Lesson: In our content marketing, there is no valid excuse for leaving out the creative in deference to the logical argument you’re trying to make. Likewise, there is no valid excuse for leaving out clear and convincing messaging in deference to overly vague and esoteric design. Generate sound arguments delivered in compelling and entertaining ways. You are capable of both.

 

Next, there’s the belief that emotional people tend to not be as rational as cool or unemotional people. As any Spock fan knows, emotions are seen as a primitive trait in need of overcoming in pursuit of pure logic. As with our brain hemispheres, it’s a mistake to approach this as an either/or proposition. Emotion and reason actually team up frequently and effectively. Think about the last big, important decision you had to make. You had facts, but they weren’t enough to give you total peace, were they? Why not? Because your gut was giving you anxiety about the choice ahead. We have instinct for a reason.

 

Lesson: It’s a frequent, colossal mistake to think content marketing doesn’t need to move people emotionally. Everything we’ve ever done in our lives was influenced to some degree by emotion. That’s why storytelling was such a buzzword in 2019. Often misunderstood, storytelling isn’t about writing the About tab on your website. It’s about putting people in an emotional state of mind. You can give prospects the facts, but that’s less than half the game. The ability to trigger emotion is what lights the fire.

 

Children working together on a project. https://www.brandcontentstudios.com

 

Lastly, we’ve heard many times that we all have a method of learning that suits us best. Maybe you regard yourself as a “visual learner,” or an “auditory learner,” or a “tactile and kinetic learner.” Do boys learn differently from girls? Do girls learn better when separated from boys? Is a male or female teacher best? Structured vs. unstructured learning? What time should school be? Should there be more than one recess? We’ve been having these debates for decades, mostly in pursuit of the best “one size fits all” approach possible, knowing that “one size fits all” is absurd.

 

Your job is not to just make “something,” check the box and move on. It’s much more difficult than that.

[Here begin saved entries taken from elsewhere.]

monoclinic K$_3$AlH$_6$ (P2$_1$/c) by HSE06 hybrid DFT -> atomic volume 15.4 Å³ per atom
monoclinic TlGdCuI$_5$ (C2/c) by r2SCAN meta-GGA -> atomic volume 41.2 Å³ per atom
tetragonal Na$_3$W$_4$O$_{13}$ (I4/mmm) by r2SCAN meta-GGA -> atomic volume 12.1 Å³ per atom
orthorhombic BiCl$_3$ (Pnma) by DFT (PBE) -> atomic volume 32.4 Å³ per atom; vs experiment: BiCl3 (Pna21): volume = 27.58 Å³/atom (diffraction)
orthorhombic CaSiN$_2$ (Pna2$_1$) by r2SCAN meta-GGA -> atomic volume 12.4 Å³ per atom; vs experiment: CaSiN2 (Pbca): volume = 12.11 Å³/atom (150 K, diffraction)
CrB-type MnB by DFT (PBE) -> atomic volume 8.3 Å³ per atom; vs experiment: MnB (Pnma): volume = 8.59 Å³/atom (300 K, diffraction)
La2FeMoO6 (P2_1/c, #14) by r2SCAN meta-GGA -> atomic volume 12.7 Å³ per atom
tetragonal NbO(PO$_4$) (P4/n) by r2SCAN meta-GGA -> atomic volume 12.1 Å³ per atom; vs experiment: volume = 11.97 Å³/atom (diffraction)
tetragonal BiCu$_2$O$_4$ (I4$_1$/a) by r2SCAN meta-GGA -> atomic volume 11.6 Å³ per atom
orthorhombic K$_2$BeZnAs$_2$ (Pmmn) by r2SCAN+rVV10 -> atomic volume 24.0 Å³ per atom
monoclinic Cs$_2$MoO$_4$ (C2/m) by DFT (PBE) -> atomic volume 24.4 Å³ per atom; vs experiment: Cs2MoO4 (Pnma): volume = 23.15 Å³/atom (diffraction)
Tl2NiMnO6 (P21/c) by r2SCAN+U -> atomic volume 11.0 Å³ per atom
HfMoGe (Pnma), no spin by r2SCAN meta-GGA -> atomic volume 17.1 Å³ per atom
monoclinic Lu$_3$Ta$_2$O$_9$(OH) (Cc) by r2SCANh -> atomic volume 12.1 Å³ per atom
rhombohedral Li$_2$GaAlO$_4$ (R3m) by r2SCAN meta-GGA -> atomic volume 8.5 Å³ per atom
tetragonal Li$_2$LuScO$_4$ (I$\bar{4}$m2) by r2SCAN meta-GGA -> atomic volume 11.0 Å³ per atom
orthorhombic Sc$_3$SbTe$_3$ (Amm2) by r2SCAN meta-GGA -> atomic volume 28.8 Å³ per atom
Ni3PtH (Pm-3m) by r2SCAN meta-GGA -> atomic volume 9.8 Å³ per atom
CsLa2Br4Cl (P4/mbm) by HSE06+D3 -> atomic volume 31.8 Å³ per atom
GdCu2Si2 (I4/mmm) by DFT (PBE) -> atomic volume 16.1 Å³ per atom; vs experiment: volume = 15.37 Å³/atom (diffraction)
Mo2P3 (P63/mmc) by r2SCAN meta-GGA -> atomic volume 15.6 Å³ per atom
hexagonal CeIr$_3$B$_2$ (P6/mmm) by r2SCAN meta-GGA -> atomic volume 13.6 Å³ per atom; vs experiment: volume = 13.48 Å³/atom (diffraction)
tetragonal CeNiBC (P4/nmm) by r2SCAN meta-GGA -> atomic volume 12.5 Å³ per atom
cubic NaMgNiH$_6$ (F$\bar{4}$3m) by r2SCAN meta-GGA -> atomic volume 7.8 Å³ per atom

Along comes Dan Willingham and people like him whose research consistently showed that while we all have preferences for how we like to get info, that doesn’t mean we learn less if info is presented in ways we don’t prefer. In fact, we learn different things from the many ways that info can be presented. Maybe I picked up something in the audio version of a book I didn’t catch when I read it. Maybe I highlighted something in the book that escaped me while listening to it.

 

Lesson: One content marketing format does not fit all. Scale your material and present it across formats and channels so your audience can choose their preference. Or better yet, they will experience the information several ways for deeper understanding and retention. Help them maximize what they can learn from you. And – as mentioned before – different formats can be used to drive emotions in different ways.

 

Your job is not to just make “something,” check the box, please the boss and move on. It’s much more difficult than that. Your job is to court human beings, make them feel something, don’t be a threat, make your value to their lives obvious, give them a great show in many different ways, and allow them to willingly want you vs. being talked into you. This is what content marketers who take time to understand how our brains work and how humans really behave pursue.